Thanks to the ESPN.com home page, I can tell you won a third-tier tennis tournament and an Asian Tour golf event. I can tell you who clinched the Formula One world title and whether England won or lost at the Rugby World Cup. I know the name of one of skateboarding’s up-and-coming stars, how the Stanford Cardinal women’s basketball team is shaping up for the year, and who won the latest UFC championship fight.

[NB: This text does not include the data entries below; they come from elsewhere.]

Si 9.814 6.824 29.517
Si 5.797 1.656 29.794
Si 2.654 7.537 29.793
Si 12.084 7.536 29.795
Si 8.992 -1.921 30.503
Si 5.849 3.96 30.503
Si 2.706 9.841 30.503

A periodic cell (AsSi251, net moment 0.3 μB), relaxed in r2SCAN:
252
Lattice="12.5729 -5.8805 0 3.1432 11.7609 0 0 0 30.6674" pbc="T T T"
Si 6.681 -1.775 0.158
Si 3.538 4.105 0.158
Si 12.968 4.105 0.156
Si 5.883 0.251 0.955
Si 2.74 6.131 0.955
Si 12.17 6.131 0.954
Si 3.562 0.425 1.092
Si 12.992 0.426 1.092
Si 9.849 6.307 1.091
Si 13.015 -3.335 1.235
Si 9.872 2.546 1.234
Si 6.729 8.425 1.235
Si 2.779 2.522 1.687
Si 12.208 2.523 1.687
Si 9.065 8.403 1.688
Si 9.796 -1.375 2.04
Si 6.652 4.506 2.04
Si 3.51 10.387 2.04
Si 12.128 -1.382 2.21
Si 8.985 4.499 2.21
Si 5.842 10.379 2.211
Si 12.259 -5.077 2.735
Si 9.116 0.804 2.735
Si 5.973 6.684 2.735
Si 6.79 0.822 2.99
Si 3.647 6.703 2.99
Si 13.076 6.703 2.99
Si 9.048 -2.964 3.618
Si 5.905 2.916 3.617
Si 2.763 8.797 3.618
Si 6.701 -2.932 3.811
Si 3.558 2.948 3.81
Si 12.988 2.949 3.81
Si 3.56 -0.886 4.371
Si 12.989 -0.885 4.371
Si 5.93 -0.824 4.442
Si 9.845 4.996 4.371
Si 2.786 5.056 4.441
Si 12.216 5.057 4.442
Si 0.437 1.224 4.998
Si 9.866 1.224 4.999
Si 6.723 7.104 4.998
Si 2.776 1.206 5.154
Si 12.206 1.207 5.154
Si 9.062 7.087 5.154
Si 12.221 -2.573 5.805
Si 9.861 -2.528 5.787
Si 9.078 3.308 5.804
Si 6.718 3.353 5.785
Si 3.577 9.234 5.786
Si 5.937 9.188 5.806
Si 9.071 -0.435 6.514
Si 5.927 5.445 6.514
Si 15.357 5.445 6.514
Si 6.713 -0.411 6.602
Si 3.568 5.469 6.6
Si 12.998 5.47 6.602
Si 9.064 -4.181 7.273
Si 3.567 1.645 7.325
Si 12.999 1.648 7.325
Si 5.922 1.699 7.272
Si 9.853 7.527 7.326
Si 2.781 7.58 7.271
Si 5.931 -2.111 8.025
Si 13.004 -2.146 7.992
Si 9.859 3.735 7.991
Si 2.785 3.767 8.019
Si 12.213 3.768 8.022
Si 6.719 9.616 7.993
Si 0.425 -0.041 8.726
Si 9.856 -0.036 8.728
Si 6.712 5.844 8.726
Si 2.787 -0.057 8.754
Si 12.215 -0.059 8.75
Si 9.073 5.824 8.754
Si 9.845 -3.755 9.445
Si 12.202 -3.826 9.427
Si 6.704 2.128 9.442
Si 9.063 2.058 9.431
Si 5.924 7.939 9.431
Si 3.566 8.01 9.439
Si 6.709 -1.673 10.205
Si 3.566 4.206 10.196
Si 5.913 4.201 10.248
Si 12.991 4.208 10.2
Si 2.766 10.079 10.249
Si 9.061 -1.679 10.252
Si 3.581 0.363 10.931
Si 13.018 0.383 10.925
Si 5.939 0.466 10.9
Si 9.864 6.244 10.934
Si 2.803 6.346 10.895
Si 12.222 6.345 10.903
Si 12.989 -3.429 11.599
Si 2.781 2.472 11.577
Si 9.833 2.466 11.604
Si 12.203 2.477 11.584
Si 6.7 8.351 11.601
Si 9.067 8.351 11.581
Si 12.14 -1.343 12.281
Si 9.009 4.545 12.349
Si 5.871 10.428 12.347
Si 9.82 -1.259 12.497
Si 6.682 4.618 12.481
Si 3.546 10.5 12.478
Si 6.72 0.933 13.081
Si 3.6 6.843 13.064
Si 13.006 6.812 13.084
Si 12.219 -5.018 13.17
Si 9.079 0.873 13.175
Si 5.953 6.75 13.17
Si 6.839 -2.995 13.684
Si 3.687 2.887 13.682
Si 13.136 2.896 13.678
Si 9.122 -2.901 14.064
Si 5.975 2.987 14.058
Si 2.845 8.875 14.059
Si 5.899 -0.936 14.18
Si 12.182 4.946 14.183
Si 2.82 4.976 14.19
Si 3.63 -1.65 14.457
As 13.063 -1.659 14.451
Si 9.913 4.229 14.46
Si 13 -4.038 15.199
Si 9.852 1.926 15.171
Si 6.716 7.808 15.167
Si 2.742 1.782 15.497
Si 12.163 1.792 15.474
Si 9.025 7.659 15.489
Si 3.534 -0.251 16.288
Si 13.006 -0.196 16.31
Si 9.82 5.632 16.289
Si 5.858 -0.422 16.423
Si 2.747 5.465 16.433
Si 12.14 5.455 16.425
Si 8.976 -2.548 16.569
Si 5.841 3.341 16.568
Si 2.696 9.227 16.567
Si 6.64 -2.521 17.02
Si 3.507 3.359 17.032
Si 12.934 3.36 17.022
Si 12.185 -4.531 17.404
Si 9.056 1.374 17.376
Si 5.918 7.257 17.373
Si 6.724 1.383 17.545
Si 9.856 -4.503 17.552
Si 3.588 7.28 17.552
Si 9.737 -0.806 18.064
Si 6.592 5.078 18.075
Si 3.446 10.944 18.092
Si 2.631 -0.821 18.327
Si 12.064 -0.839 18.313
Si 8.918 5.058 18.326
Si 12.952 -2.925 18.955
Si 9.805 2.964 18.953
Si 6.663 8.846 18.954
Si 12.154 2.928 19.143
Si 9.011 8.812 19.146
Si 2.725 2.931 19.152
Si 5.868 0.885 19.707
Si 2.727 6.765 19.71
Si 12.149 6.76 19.713
Si 3.498 0.822 19.78
Si 12.93 0.819 19.767
Si 9.779 6.703 19.78
Si 8.992 -1.226 20.333
Si 5.848 4.655 20.34
Si 15.278 4.646 20.354
Si 6.651 -1.207 20.489
Si 3.509 4.674 20.495
Si 12.938 4.668 20.493
Si 12.137 -3.354 21.125
Si 9.777 -3.311 21.142
Si 8.996 2.528 21.123
Si 6.635 2.571 21.143
Si 5.854 8.408 21.124
Si 3.494 8.446 21.153
Si 9.786 0.435 21.849
Si 0.357 0.434 21.856
Si 2.716 0.411 21.941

I cannot, however, say definitively whether the NHL regular season has begun or not.

Weekend Links

*I’ve got evidence that Mr. Rand does read the Weekend Links before publishing them; every once in awhile, some inflammatory language or something bordering on libel is deleted before publication. This week, I made a factual mistake. Rand could have fixed it. Instead, he inserted a note making fun of me. This is part of the reason RandBall’s always a fun place – Rand always goes for the joke. *

We here at the Weekend Links love our less-covered sports teams, so congratulations must go out to the Minnesota Lynx for dominating en route to their first WNBA Championship. It’s an awesome thing for an area that’s been starved of any good news on the sports pages lately, and it’s the first local title since Gopher hockey in 2003 and the first pro title since the now-defunct Thunder won the now-defunct A-League in 1999 the Saints won the Northern League in 2004. [Ed. note: You can see in the published version that Rand calls me out for getting this wrong. It’s always nice having an editor that’s out to make you look good.]. We’ll take any opportunity to celebrate.

*On with the links:

*We start off with soccer, as ESPN’s Leander Schaerlackens looks at the growth of fan groups in MLS. Soccer has for years tried to sell itself as a family game – Junior plays soccer, so let’s get Mom and Sis and go to a game! – but is finally, at the MLS level, realizing that the fan that’s going to drive these franchises is young, urban, and (mostly) male. Soccer is a game that, let’s be honest, has some slow stretches, and what these clubs are figuring out is that they need something to drive the atmosphere. Nobody comes back if the sounds are of Mom and Dad sitting on their hands, or (worse) of Thunderstix and screaming and those god-awful horns that used to be de rigueur. That’s what you get when you go for families. This kind of thing from the (Portland) Timbers Army is really what you need.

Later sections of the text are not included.